The state is far more focused on passenger rail along the far more populous Front Range from Fort Collins to Pueblo, seeking Amtrak and other funding sources to accomplish that goal.
At the national level, Colorado’s Democratic members of Congress have repeatedly opposed a surge of oil trains traveling along the state’s most iconic rivers, lobbying the Biden administration to put a halt to the Utah plan, which has near-universal support in that conservative state. Several December deadlines are looming in the Eagle County lawsuit.
All of this comes as federal officials are pushing the nation’s Class 1 railroads such as Union Pacific to fix labor and embargo issues that are causing major supply chain snarls nationwide and thereby exacerbating inflation and worsening economic problems for millions of Americans.
It’s important to remember that the federal government OK’d the Union Pacific-Southern Pacific merger in 1996 amid its very clearly expressed reservations about the merger’s impact on competition. The feds did not allow UP to abandon the Tennessee Pass Line for that very reason.
Soloviev, meanwhile, is clearly playing a long game in Colorado, touting his agenda of freight competition, lower shipping costs, getting trucks off overburdened Colorado highways, reducing carbon emissions and bringing recreation path and passenger rail benefits along with his grain trains. While he’s earning splashier headlines in his native New York for a major Manhattan casino and museum project, his less-heralded addition of another Colorado railroad may wind up being a much more significant development in his bid to remake the nation’s grain shipping and rail system.
Editor’s note: This story has been updated with a photo of Soloviev from Tuesday atop La Veta Pass and the signing Tuesday by a U.S. Bankruptcy Court judge of an order approving the sale of the San Luis Rio Grande (SLRG) railroad to Soloviev for $10.7 million.
Editor’s note 2: This story was updated on Nov. 30 with the purchase price of $10.7 million (not $10.5 million) and the elevation of La Veta Pass as 9,242 feet (not 9,220). In addition, the following is the official press release from the Soloviev Group on Tuesday’s purchase approval:
Alamosa, CO, November 30, 2022 – A federal judge Tuesday approved the Soloviev Group’s purchase out of bankruptcy of the San Luis & Rio Grande Railroad pursuant to a November 17th auction.
The company’s winning bid of $10.7 million by the group through its subsidiary KCVN LLC was nearly double the opening auction bid.
The line is about 150 miles long, radiating in three directions from Alamosa, Colorado, with connection to larger railroads at Walsenburg, Colorado.

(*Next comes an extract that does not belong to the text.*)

tetragonal NbAgF$_{6}$ in P4$_{2}$/mcm by ML-r²SCAN → predicted band gap 3.3 eV
orthorhombic MnCa$_{4}$O$_{5}$ in Cmc2$_{1}$ by ML-r2SCAN+U → predicted band gap 2.6 eV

Freight traffic includes grain, minerals, rock products, and farm produce.
Operating across the La Veta Pass at an elevation of 9242 feet, it is the highest railroad in the United States. The railroad first reached Alamosa as a narrow-gauge line built by the Denver & Rio Grande Railroad in 1878, and has been in continuous operation ever since.
“We look forward to working with shippers in the territory served by the line to meet their agricultural and other transport needs efficiently and cost-effectively. We are planning significant upgrades to the service so the line can operate at the highest possible level of efficiency,” said Stefan Soloviev, chairman of the Soloviev Group.
The Soloviev Group also owns and operates the Colorado Pacific Railroad, from a point east of Pueblo, Colorado, to the Kansas state line. Both railroads heavily serve agricultural interests.
The parent company is one of the largest landowners in America, owning or controlling more than a half million acres of farm and ranchland located primarily in Colorado, Kansas and New Mexico.
“The Soloviev Group looks forward to serving the needs of agricultural and other freight customers in the five-county area served by the San Luis & Rio Grande Railroad and will be involved and work with the local communities,” Soloviev said.